In 1919, a trip to a friend’s wedding reminds Bess Crawford once again that hatred doesn’t come to an end when war does.
On leave from Queen Alexandra’s Imperial Military Nursing Service, Bess is free to travel to Ireland to serve as a bridesmaid for Eileen Flynn, another nurse whose leg she helped save from amputation. It’s clear that venturing across the Irish Sea will be anything but routine. Instead of taking trains and motorcars subject to hijacking by nationalist fanatics, Bess asks American pilot Capt. Arthur Jackson to fly her to tiny Killeighbeg, where all is in readiness except for the groom, Michael Sullivan, who’s presumably been abducted by members of the Rising in retaliation for his wartime service to the Crown. But Bess doesn’t need to venture outside Eileen’s home to find furious conflicts raging. Granny Flynn seems to hate Eileen, whose mother is Anglo-Irish, as much as she hates Bess, and Eileen’s cousin Terrence Flynn, a Rising star, suggests that the bride made her own bed when she chose an Englishwoman for her bridesmaid and her intended chose an English officer, Maj.
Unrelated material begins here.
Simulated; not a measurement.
{"formula": "KAuCl4", "space_group": "P2_1/c", "property": "orbital make-up of the electronic states", "method": {"name": "r²SCAN+rVV10, with Löwdin's projections of the states", "program": "our DFT code", "known_error": "In our tests on 61 crystals, our DFT code and VASP agreed within 0.05 eV on a centre and 1 point on a share nine times in ten, but another choice of orbitals often changes a share by 10 to 60% of itself, and typically moves a centre by 0.1 eV, or by 0.3 for an early metal's d and 0.7 for a metal's p."}, "notes": ["Our DFT code projects the states on free atoms' orbitals, made orthogonal by Löwdin's method, and our own script averages over energy, so counts and shares are approximate.", "A shell's centre is the mean energy of the middle 80% of its filled states, over all its element's atoms, and its marks are the means around their 10% and 90% points. Its count includes its share of the bonds, so a formally empty shell has one too.", "Energies are from the valence-band top, and states are counted down to −12 eV, or −17 for K 3p and Cl 3p. A shell may have gaps between its marks, so its centre is a mean and needn't be a level. Weight in a distant band can pull a mark far out, and the centre too.", "The shares of the highest filled and the lowest empty state are means over any states that are degenerate with them. Those within 0.3 eV can differ, since a flatter band nearby can outweigh that state.", "The rest of the states lies in shells that aren't named, such as most elements' outer s, or in no orbital, as between the atoms. Most metals' empty p shells aren't projected on, so their neighbours' counts and shares take in part of that weight.", "These states are calculated without spin–orbit coupling, which would split Au 5d.", "The remaining notes are on the crystal's structure and ground state.", "In our tests on compounds of Rh, Ir, Pd, Pt or Au with oxygen or a halogen, the gap in r²SCAN+rVV10 was typically 30 to 50% narrower than HSE06's, which may itself be too wide."], "values": {"filled_shells": {"K 3p": {"electrons_per_atom": 6.0, "centre_eV": -11.46, "lower_mark_eV": -11.5, "upper_mark_eV": -11.4}, "Au 5d": {"electrons_per_atom": 9.0, "centre_eV": -3.66, "lower_mark_eV": -5.4, "upper_mark_eV": -0.9}, "Cl 3p": {"electrons_per_atom": 5.4, "centre_eV": -1.73, "lower_mark_eV": -4.5, "upper_mark_eV": -0.4}}, "shares_within_0.3_eV_of_the_valence_band_top_percent": {"Cl 3p": 84, "Au 5d": 15, "the rest": 1}, "shares_within_0.3_eV_of_the_conduction_band_bottom_percent": {"Cl 3p": 62, "Au 5d": 33, "the rest": 5}, "shares_of_the_highest_filled_state_percent": {"Cl 3p": 88, "Au 5d": 12}, "shares_of_the_lowest_empty_state_percent": {"Cl 3p": 60, "Au 5d": 34, "the rest": 6}}, "structure": {"cell": {"a": 8.536, "b": 6.308, "c": 12.075, "beta": 96.06}, "sites": [["K", "4e", 0.2085, 0.0503, 0.6816], ["Au", "2a", 0, 0, 0], ["Au", "2b", 0.5, 0, 0], ["Cl", "4e", 0.0995, 0.5492, 0.6831], ["Cl", "4e", 0.1334, 0.7035, 0.9512], ["Cl", "4e", 0.3276, 0.2415, 0.4286], ["Cl", "4e", 0.492, 0.6589, 0.3281]], "relaxed_in": "r²SCAN+rVV10", "starting_structure": "a calculated one from the Materials Project"}, "ground_state": {"method": "r²SCAN+rVV10", "program": "our DFT code", "energy_above_hull_meV_per_atom": 0, "magnetic_order": "none"}, "notes_on_the_results": {"notes": ["The highest energy at which K 3p holds most of the states is −11.39 eV, and the next band begins 5.55 eV above that.", "The remaining notes are on the crystal's structure and ground state.", "The crystal's relaxation began in space group Pc with 24 atoms in the primitive cell, and ended within 0.03 Å of the higher symmetry of space group P2_1/c."]}, "run_times": {"this_property": ["Our DFT code, r²SCAN+rVV10 single point with density of states (24 atoms, 36 k-points, 315-point k-mesh for the density of states): 80 s on 16 vCPUs (AMD EPYC)."]}}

Ellis Dawson, as his best man. Days after local painter Fergus Kennedy turns up coshed to death, Eileen decides to forge ahead with her preparations for the ceremony in case the groom happens to show up, and a half-dead Michael appears in a superb theatrical stroke that confounds plausibility and logic. No sooner has Bess packed him off to bed than Ellis Dawson disappears. It’s enough to make you wonder who the title refers to: Michael, Ellis, or Bess herself.
The mystery is peripheral to this worm's-eye view of the struggles that tore the Emerald Isle in two.